**20. Show that if m is a positive integer,then [mx] = [x] + [x + (1/m) ] + [x + ( 2/m) ] + · · ·+ [x + (m - 1) /m] whenever x is a real number.
**Solution:

We have to show that m if is a positive integer, then

[mx]=[x]+[x+(1/m)]+[x+(2/m)]+...+[x+(m-1)/m]….(1)

Whenever x is a real number

We consider

x=[x]+{x}

Where [x] is the greatest integer part of x and {x} is the fractional part of x

We also know that

[integer+(...)]=integer+[(...)]

We now, consider the right hand side of (1)

RHS=[[x]+{x}]+[[x]+{x}+1/m]+[[x]+{x}+2/m]+...

+[[x]+{x}+(m-1)/m]

=m[x]+[{x}]+[{x}+1/m]+[{x}+2/m]+...+[{x}+(m-1)/m]

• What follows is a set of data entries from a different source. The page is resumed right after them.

Simulation summary

formula & symmetry & functional & remark & result & measured \\
\hline
SrIrBe & P4/nmm & vdW-DF3-opt2 & - & ΔH$_{f}$ -0.40 eV atom⁻¹ & - \\
CuPt$_{3}$Y$_{2}$ & P6$_{3}$/mmc & r2SCAN & - & transport spin polarisation P$_{t}$ (negative for minority spin) 0.00 %; lowest plasma frequency ω$_{p}$ along any direction 2.74 eV; maximum directional plasma frequency ω$_{p}$,max 4.13 eV; ρλ figure of merit 21.7 10⁻¹⁶ Ω m²; product of bulk resistivity and mean free path along the most favourable axis 13.6 10⁻¹⁶ Ω m²; ρ × λ (worst-case axis) 30.8 10⁻¹⁶ Ω m² & - \\
Th2C2As & C2/c & the Boltzmann equation for a metal (on r2SCAN's electron-phonon coupling, with PBEsol's spin-orbit correction) & - & electron mean free path λ at room temperature (r2SCAN, with any SOC correction) 7.6 nm; resistivity due to phonon scattering at room temperature, calculated with the r2SCAN functional and any correction for spin-orbit interaction 53.66 uOhm cm; r2SCAN square-wire resistivity ρ (w = 8 nm, T = 300 K, any SOC correction included) 38.6 uOhm cm; Drude relaxation time at room temperature (r2SCAN, with any spin-orbit correction) 10.9 fs; r2SCAN electrical resistivity anisotropy ratio (max/min, including any SOC correction) 15.88; phonon-limited resistivity at room temperature along the most conductive direction (r2SCAN, with any spin-orbit correction) 24.71 uOhm cm & - \\
zinc-blende AlAs & F-43m & Boltzmann equation in r2SCAN & - & ratio of κ$_{L}$ in the most conductive direction to that in the least conductive at room temperature (Boltzmann transport, r²SCAN) 1.00; lattice contribution to the thermal conductivity along the least conducting axis at room temperature, calculated by solving the BTE with the r²SCAN functional 101.92 W/m-K; r2SCAN average phonon linewidth-to-frequency ratio at room temperature 0.3 %; direction-averaged lattice contribution to the thermal conductivity at room temperature from Boltzmann transport theory at the r2SCAN level 101.92 W/m-K & thermal conductivity 91 W/(m K) (zincblende, 298 K) \\
ZnCaSi$_{3}$O$_{8}$ & P$\bar{1}$ & HSE06 & - & BTE-calculated κ$_{latt}$ in the direction of easiest heat flow at room temperature (DFT-HSE06) 4.15 W/m-K & - \\
HgMg$_{2}$Se$_{3}$ & Cc & HSE06 & - & calculated E$_{g}$^dir 2.20 eV & - \\
MgAc & Pm$\bar{3}$m & r2SCAN & - & shear modulus 21 GPa; Young's modulus (Y) 51 GPa & - \\
As$_{2}$Se$_{3}$ & Pnma & HSE06+D3 & - & magnetization M 0.00 Bohr magnetons per atom & - \\
BiSbTeSe$_{2}$ & R3m & r2SCAN+rVV10 & - & ΔH$_{f}$ -0.29 eV atom⁻¹ & - \\
SnGa$_{2}$MgN$_{4}$ & Pmn2$_{1}$ & a calculation of effective masses (r2SCAN on HSE06's structure, without spin-orbit coupling) & - & DOS effective mass of electrons m$_{de}$ 0.18 m_0; DOS effective mass m$_{d}$* for holes 2.04 m_0; mean hole effective mass m$_{h}$* 1.53 m_0; smallest splitting between the lowest and next conduction bands near the conduction band minimum 2.41 eV; smallest principal value of the conduction-band effective mass tensor 0.18 m_0; electron effective mass in the heaviest direction 0.19 m_0 & - \\
InNi$_{2}$PbO$_{6}$ & R3 & r2SCAN, from the Fermi surface & - & average unscreened plasma frequency 2.10 eV & - \\
HgLi$_{2}$SiSe$_{4}$ & I$\bar{4}$2m & strained cells' levels (r2SCAN, without spin-orbit coupling) & - & electron deformation potential 3.8 eV & - \\
TiMnCa$_{2}$O$_{6}$ & P2$_{1}$/c & r2SCAN & - & volume per atom 10.7 A^3/atom & - \\
pyrochlore Sn$_{2}$La$_{2}$O$_{7}$ (2 1 0) & - & r2SCAN & may be polar & surface formation energy 1.74 J/m2 & - \\
Re3Fe13 & Amm2 & r2SCAN & - & calculated band gap E$_{g}$ 0.00 eV & - \\
1T-PtS$_{2}$ & - & a model fitted to full electron-phonon transport (PBEsol, on bands fitted to HSE06's, with spin-orbit coupling) & - & peak directionally averaged thermoelectric power factor for electrons, predicted by a model fit to full matrix elements 52 μW/(cm K²) & - \\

=m[x]+[{x}]+[{x}+1/m]+[{x}+2/m]+...+[{x}+p/m]+...

+[{x}+(m-1)/m]

Where p is the minimum value such that

[{x}+p/m]=1

Proceeding further, we get,

RHS=m[x]+0+0+0+...p times+[{x}+p/m]+...

+[{x}+(m-1)/m]

=m[x]+1+1+1+...(m-p) times

=m[x]+m-p

Now, since,

[{x}+p/m]=1

Implies that

[{x}+(p/m)-1]=0

[{x}-((m-p)/m)]0

Which in turn implies that

{x}=(m-p)/m+(<1/m) for p to be minimum

m{x}=m-p+(<1)

[m{x}]=m-p …. (2)

Therefore, by (2) we get

RHS=m[x]+[m{x}]

=[m[x]]+[m{x}]

=[m[x]+m{x}]

=[mx]

Hence, we have prove (1)